West Ham United have threatened to sue the owners of the London Stadium unless they cut beer prices before the club’s next home match.
The Premier League side stood ready to take legal action on Thursday after the cheapest pint for their season-opener against Manchester City was £7.30 – 40 per cent more than the equivalent beverage at Tottenham Hotspur (£5.19).
The threat followed fan anger at the beer prices being charged, which West Ham neither set nor profit from under the terms of their tenancy of the former Olympic Stadium.
They have cited a ‘Comparable Clubs’ clause in their catering agreement with those in charge of running the publicly-owned venue, which states food and drink at their matches should cost no more than the mean average of the amounts charged by Arsenal, Chelsea and Spurs. That would put the cost of the cheapest pint at £5.75.
After complaining to caterers Delaware North, West Ham were told no reductions could be made without the stadium owners’ permission.
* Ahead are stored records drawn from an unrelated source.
- chalcopyrite SnCdSb$_{2}$: DFT-HSE06 volume 34.9 Å³/atom
- tetragonal WLu$_{2}$O$_{6}$ in I-42m: DFT-PBEsol volume 13.4 Å³/atom [observed: WLu2O6 (P2/c): volume = 11.96 Å³/atom (300 K, diffraction)]
- trigonal Ti$_{5}$S$_{2}$Se$_{6}$Te$_{2}$ in P3m1, +2% (0001) biaxial strain: r2SCAN+rVV10 volume 23.2 Å³/atom
- rhombohedral TiScP$_{2}$ in R-3m: DFT-HSE06 volume 16.7 Å³/atom
- Ni2CuPb in I4/mmm: PET-OMat-S (machine-learned potential) volume 14.1 Å³/atom
- Mg3Pd6Ag2Au in C2/m, +1.6% biaxial strain in the (001) plane: DFT-HSE06 volume 16.3 Å³/atom
- tetragonal Co$_{2}$LaB$_{2}$ in I4/mmm, at a pressure of 12 GPa: optB88-vdW volume 12.4 Å³/atom
- trigonal Ti$_{6}$O in P-31m: DFT (LDA) volume 14.4 Å³/atom [observed: volume = 15.43 Å³/atom (diffraction)]
- SeF6 in Im-3m, at 8 GPa: HSE06+D3 volume 12.3 Å³/atom
- Ca4Bi6O13 in Amm2: DFT-r2SCAN volume 16.3 Å³/atom
- L12 Ti3Al in Pm-3m: PET-OMAD-S (machine-learned potential) volume 16.1 Å³/atom [observed: Ti3Al (P63/mmc): volume = 16.72 Å³/atom (300 K, diffraction)]
- zinc blende GaN in F-43m, +2% (110) biaxial strain: Stillinger-Weber (force field) volume 11.8 Å³/atom [observed: unstrained GaN (P63mc): volume = 11.52 Å³/atom (diffraction)]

| Crystal | Symmetry | Case | Functional | Remark | Result |
|---|---|---|---|---|---|
| Li$_{2}$Al$_{2}$SeTe$_{3}$ | C2 | - | hybrid DFT (HSE06) | - | formation energy -0.95 eV/atom |
| NbAu$_{2}$Ag | R3m | - | N12 | - | calculated band gap 0.00 eV |
| LiAuH2 | R-3m | - | r²SCAN+D3(BJ)-ATM | - | volume 10.4 Å³/atom |
| Ag$_{2}$SnSiTe$_{4}$ | Fmm2 | neutral missing Te atom ($\mathrm{v_{Te}}$) (site 1 of 2), 32-atom cell, from the pure elements | DFT (r2SCAN) | - | formation energy 1.19 eV |
| FeRhSe2 | P-4m2 | - | r²SCAN+D3(BJ) | - | formation energy -0.15 eV/atom |
| Sr$_{2}$SnO$_{4}$ | Cmce | - | hybrid DFT (HSE06) | - | lattice constant a 5.715 Å; lattice constant b 12.47 Å; lattice constant c 5.816 Å |
| Nb2CuCS2 | P3m1 | Sn substituting for Nb (3-fold site), 1 in 8 | DFT (r2SCAN) | - | density of states within about 0.4 eV of the Fermi level 0.238 states/eV per atom |
| TaSe2 | Cm | - | r²SCAN+SOC | - | density of states within about 0.4 eV of the Fermi level 0.599 states/eV per atom |
| Pd$_{2}$AuSi$_{4}$ | R$\bar{3}$m | neutral antisite Si on the Au sublattice ($\mathrm{Si_{Au}}$), 28-atom cell, from the pure elements | DFT (r2SCAN) | - | formation energy 0.77 eV |
| ZrFeGa$_{5}$ | P4/mmm | neutral missing Ga atom ($\mathrm{v_{Ga}}$) (12-fold site), 28-atom cell | DFT-PBEsol | - | density of states within about 0.4 eV of the Fermi level 0.431 states/eV per atom |
| MnAsS$_{4}$ | - | neutral antisite S on the As sublattice ($\mathrm{S_{As}}$) in a sheet, 36-atom cell, from the pure elements | hybrid DFT (HSE06) | doubtful: it includes the strain energy of another functional's geometry | formation energy 1.84 eV |
| YMg$_{7}$C$_{8}$N$_{16}$ | C2/m | close pair | hybrid DFT (HSE06) | doubtful: it includes the strain energy of another functional's geometry | interaction energy of the pair (negative for attraction) -0.984 eV |
| Ba$_{3}$SrIr$_{4}$ | Pm | - | DFT-PBEsol | - | calculated band gap 0.00 eV |
| Ir$_{2}$ZnGa | Cmmm | - | r²SCAN+SOC | - | density of states within about 0.4 eV of the Fermi level 0.282 states/eV per atom |
| Zr$_{3}$TiTe$_{8}$ | R$\bar{3}$m | sheet, 3 layers | r²SCAN+D3(BJ) | - | cleavage energy 0.35 J/m2 |
| TaPd$_{3}$ (100) surface | Pmmn | 6.8 Å film | rMS-RPBEl | doubtful: it includes the strain energy of another functional's geometry | surface energy 1.83 J/m2 |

Calculated properties

Q: What does HSE06 give for aluminum fluoride oxide (space group Pnma)?
A: The theoretical least direct gap is 7.70 eV, the density is 3.30 g/cm³ and the energy above competing phases is 33 meV/atom.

The club have threatened legal action if such a change was not made in time for their Uefa Conference League game against Viborg on August 18.
West Ham declined to comment but Telegraph Sport has been told they were confident on Thursday that the matter would be quickly resolved.
Anger over beer prices at the London Stadium erupted on social media after their defeat to City on Sunday, including accusations supporters were being held to ransom during a cost-of-living crisis.
I know West Ham United themselves do not control the food/drink outlets within the London Stadium…
But surely the club can step in or take control because these prices are ridiculous.
Bottle of Coke £4.50
ZERO% Beer £6.20
1/2 a Pint £3.85
Absolutely disgusting. @davidgold pic.twitter.com/dzVLlFTz6Z
— James (@JameswhufcJones) August 7, 2022
Photographs of the refreshments menu at the ground showed Moretti and Heineken on draught for £7.60, with a bottle of Coca-Cola priced at £4.50.
The row over beer prices is the latest in a long line of public spats between West Ham and their landlords since the club became the stadium’s anchor tenants almost a decade ago in what critics branded ‘The Deal of the Century’.
The London Legacy Corporation said: “We do not agree with reports that there has been a breach in the concession agreement and had shared the pricing with the club before the start of the season, but we are reviewing the prices with our catering suppliers and continue to liaise with the club concerning any changes.”